The interesting thing about this is that it could serve as an accurate description of virtually any anarchist society, including the libertarian communist sort favored by Kropotkin, Goldman or Malatesta, the kind of anarcho-syndicalism favored by most of the Wobblies and CNT, the anarcho-collectivism of Bakunin, the mutualism of Proudhon, or the market anarchism of Thomas Hodgskin and Benjamin Tucker. And it’s appropriate that Graeber chose it as his epigraph, because his affection for “freely constituted groups” and the “free arrangements” concluded between them is bigger than any doctrinaire attempt to pigeonhole such groups and arrangements as business firms operating in the cash nexus or moneyless collectives.
Graeber, as we already saw to be the case with Elinor Ostrom, is characterized above all by a faith in human creativity and agency, and an unwillingness to let a priori theoretical formulations either preempt either his perceptions of the particularity and “is-ness” of history, or to interfere with the ability of ordinary, face-to-face groupings of people on the spot to develop workable arrangements—whatever they may be—among themselves. Graeber is one of those anarchist (or anarchist-ish) thinkers who, despite possibly identifying with a particular hyphenated variant of anarchism, have an affection for the variety and particularity of self-organized, human-scale institutions that goes beyond ideological label. These people, likewise, see the relationships between individual human beings in ways that can’t be reduced to simple abstractions like the cash nexus or doctrinaire socialism.
"If we really want to understand the moral grounds of economic life and, by extension, human life, it seems to me that we must start… with the very small things: the everyday details of social existence, the way we treat our friends, enemies, and children—often with gestures so tiny (passing the salt, bumming a cigarette) that we ordinarily never stop to think about them at all. Anthropology has shown us just how different and numerous are the ways in which humans have been known to organize themselves. But it also reveals some remarkable commonalities…"
Graeber’s anarchism is, above all else, human-centered. It entails a high regard for human agency and reasonableness. Rather than fitting actual human beings into some idealized anarchist paradigm, he displays an openness to—and celebration of—whatever humans may actually do in exercising that agency and reasonableness. Anarchy isn’t what people will do “after the Revolution,” when some sort of “New Anarchist Man” has emerged who can be trusted with autonomy; it’s what they do right now. “Anarchists are simply people who believe human beings are capable of behaving in a reasonable fashion without having to be forced to.”
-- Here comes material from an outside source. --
At the ML-HSE06 level, rhombohedral Bi6TeO12 (No. 148) shows an estimated direct band gap with SOC of 3.5 eV. At the ML-HSE06 level, Cs2CeI2Cl4 (I4/mmm) shows an estimated direct band gap with SOC of 2.1 eV. At the ML-HSE06 level, monoclinic SnPt2Cs2S4 (No. 5) shows an estimated direct band gap with SOC of 2.3 eV. According to ML-HSE06, trigonal V5Rb3O14 (No. 157) has an estimated direct band gap with SOC of 3.4 eV. At the ML-r²SCAN level, orthorhombic Pb2Pd3P4O14 (No. 74) shows an estimated direct band gap with SOC of 1.2 eV. According to ML-HSE06, hexagonal Ga2Bi2Ag2S3Br8 (No. 190) has an estimated direct band gap with SOC of 2.0 eV. At the ML-HSE06 level, trigonal MgCeBr6 (No. 162) shows an estimated direct band gap with SOC of 2.2 eV. According to ML-r2SCAN+rVV10, monoclinic Cu2CsIAt2 (No. 11) has an estimated direct band gap with SOC of 1.6 eV. According to ML-HSE06, orthorhombic MgBi2S4 (No. 62) has an estimated direct band gap with SOC of 1.7 eV. At the ML-r2SCAN+rVV10 level, cubic Ca20As6P4S5 (No. 227) shows an estimated direct band gap with SOC of 1.4 eV. According to ML-HSE06, monoclinic BiAg5Ba2S6 (No. 12) has an estimated direct band gap with SOC of 1.8 eV. At the ML-r²SCAN level, trigonal V2BiCs3O8 (No. 164) shows an estimated direct band gap with SOC of 3.4 eV. At the ML-r2SCAN+rVV10 level, Sr8SeS3I8 (P-1) shows an estimated direct band gap with SOC of 3.4 eV. At the ML-HSE06 level, cubic Sc2GeTe4 (No. 227) shows an estimated direct band gap with SOC of 0.8 eV. According to ML-HSE06, cubic TcTeSe (No. 216) has an estimated direct band gap with SOC of 0.6 eV. At the ML-HSE06 level, orthorhombic AuYBaSeS2 (No. 63) shows an estimated direct band gap with SOC of 2.3 eV. According to ML-HSE06, orthorhombic Rb2UO9P2 (No. 33) has an estimated direct band gap with SOC of 4.1 eV. At the ML-HSE06 level, monoclinic SbSeAt (No. 8) shows an estimated direct band gap with SOC of 0.8 eV. At the ML-HSE06 level, orthorhombic La3SbS4Se3 (No. 38) shows an estimated direct band gap with SOC of 2.2 eV. According to ML-HSE06, AlNb3(PO4)6 (P1) has an estimated direct band gap with SOC of 4.6 eV. At the ML-HSE06 level, tetragonal AcCd2CsF8 (No. 119) shows an estimated direct band gap with SOC of 6.2 eV. According to ML-HSE06, monoclinic ordered Ba0.5Ca0.5GePdS2O2 (No. 13) has an estimated direct band gap with SOC of 2.5 eV. According to ML-HSE06, CsRb2Ba2F7 (C2/m) has an estimated direct band gap with SOC of 7.4 eV. At the ML-r2SCAN+rVV10 level, triclinic CsAsCl14 (No. 1) shows an estimated direct band gap with SOC of 2.1 eV. At the ML-HSE06 level, tetragonal BiCuBa2O6 (No. 139) shows an estimated direct band gap with SOC of 1.2 eV. According to ML-GW (G0W0@r2SCAN), tetragonal Ba3SeSO (No. 99) has an estimated direct band gap with SOC of 3.5 eV. According to ML-HSE06, tetragonal Hg2PbRaF8 (No. 119) has an estimated direct band gap with SOC of 4.4 eV. According to ML-r2SCAN+rVV10, triclinic HgRb7CsBr10F7 (No. 1) has an estimated direct band gap with SOC of 1.2 eV. According to ML-HSE06, triclinic CsS3 (No. 2) has an estimated direct band gap with SOC of 2.5 eV. At the ML-HSE06 level, orthorhombic Al2InSb3 (No. 44) shows an estimated direct band gap with SOC of 1.4 eV. At the ML-HSE06 level, BaThN2 (P63/mmc) shows an estimated direct band gap with SOC of 1.1 eV. At the ML-r²SCAN level, monoclinic GaBeF5 (No. 15) shows an estimated direct band gap with SOC of 7.0 eV.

At their very simplest, anarchist beliefs turn on to two elementary assumptions. The first is that human beings are, under ordinary circumstances, about as reasonable and decent as they are allowed to be, and can organize themselves and their communities without needing to be told how. The second is that power corrupts. Most of all, anarchism is just a matter of having the courage to take the simple principles of common decency that we all live by, and to follow them through to their logical conclusions. Odd though this may seem, in most important ways you are probably already an anarchist — you just don’t realize it.
Let’s start by taking a few examples from everyday life.
- If there’s a line to get on a crowded bus, do you wait your turn and refrain from elbowing your way past others even in the absence of police?
If you answered “yes”, then you are used to acting like an anarchist! The most basic anarchist principle is self-organization: the assumption that human beings do not need to be threatened with prosecution in order to be able to come to reasonable understandings with each other, or to treat each other with dignity and respect….
To cut a long story short: anarchists believe that for the most part it is power itself, and the effects of power, that make people stupid and irresponsible.
- Are you a member of a club or sports team or any other voluntary organization where decisions are not imposed by one leader but made on the basis of general consent?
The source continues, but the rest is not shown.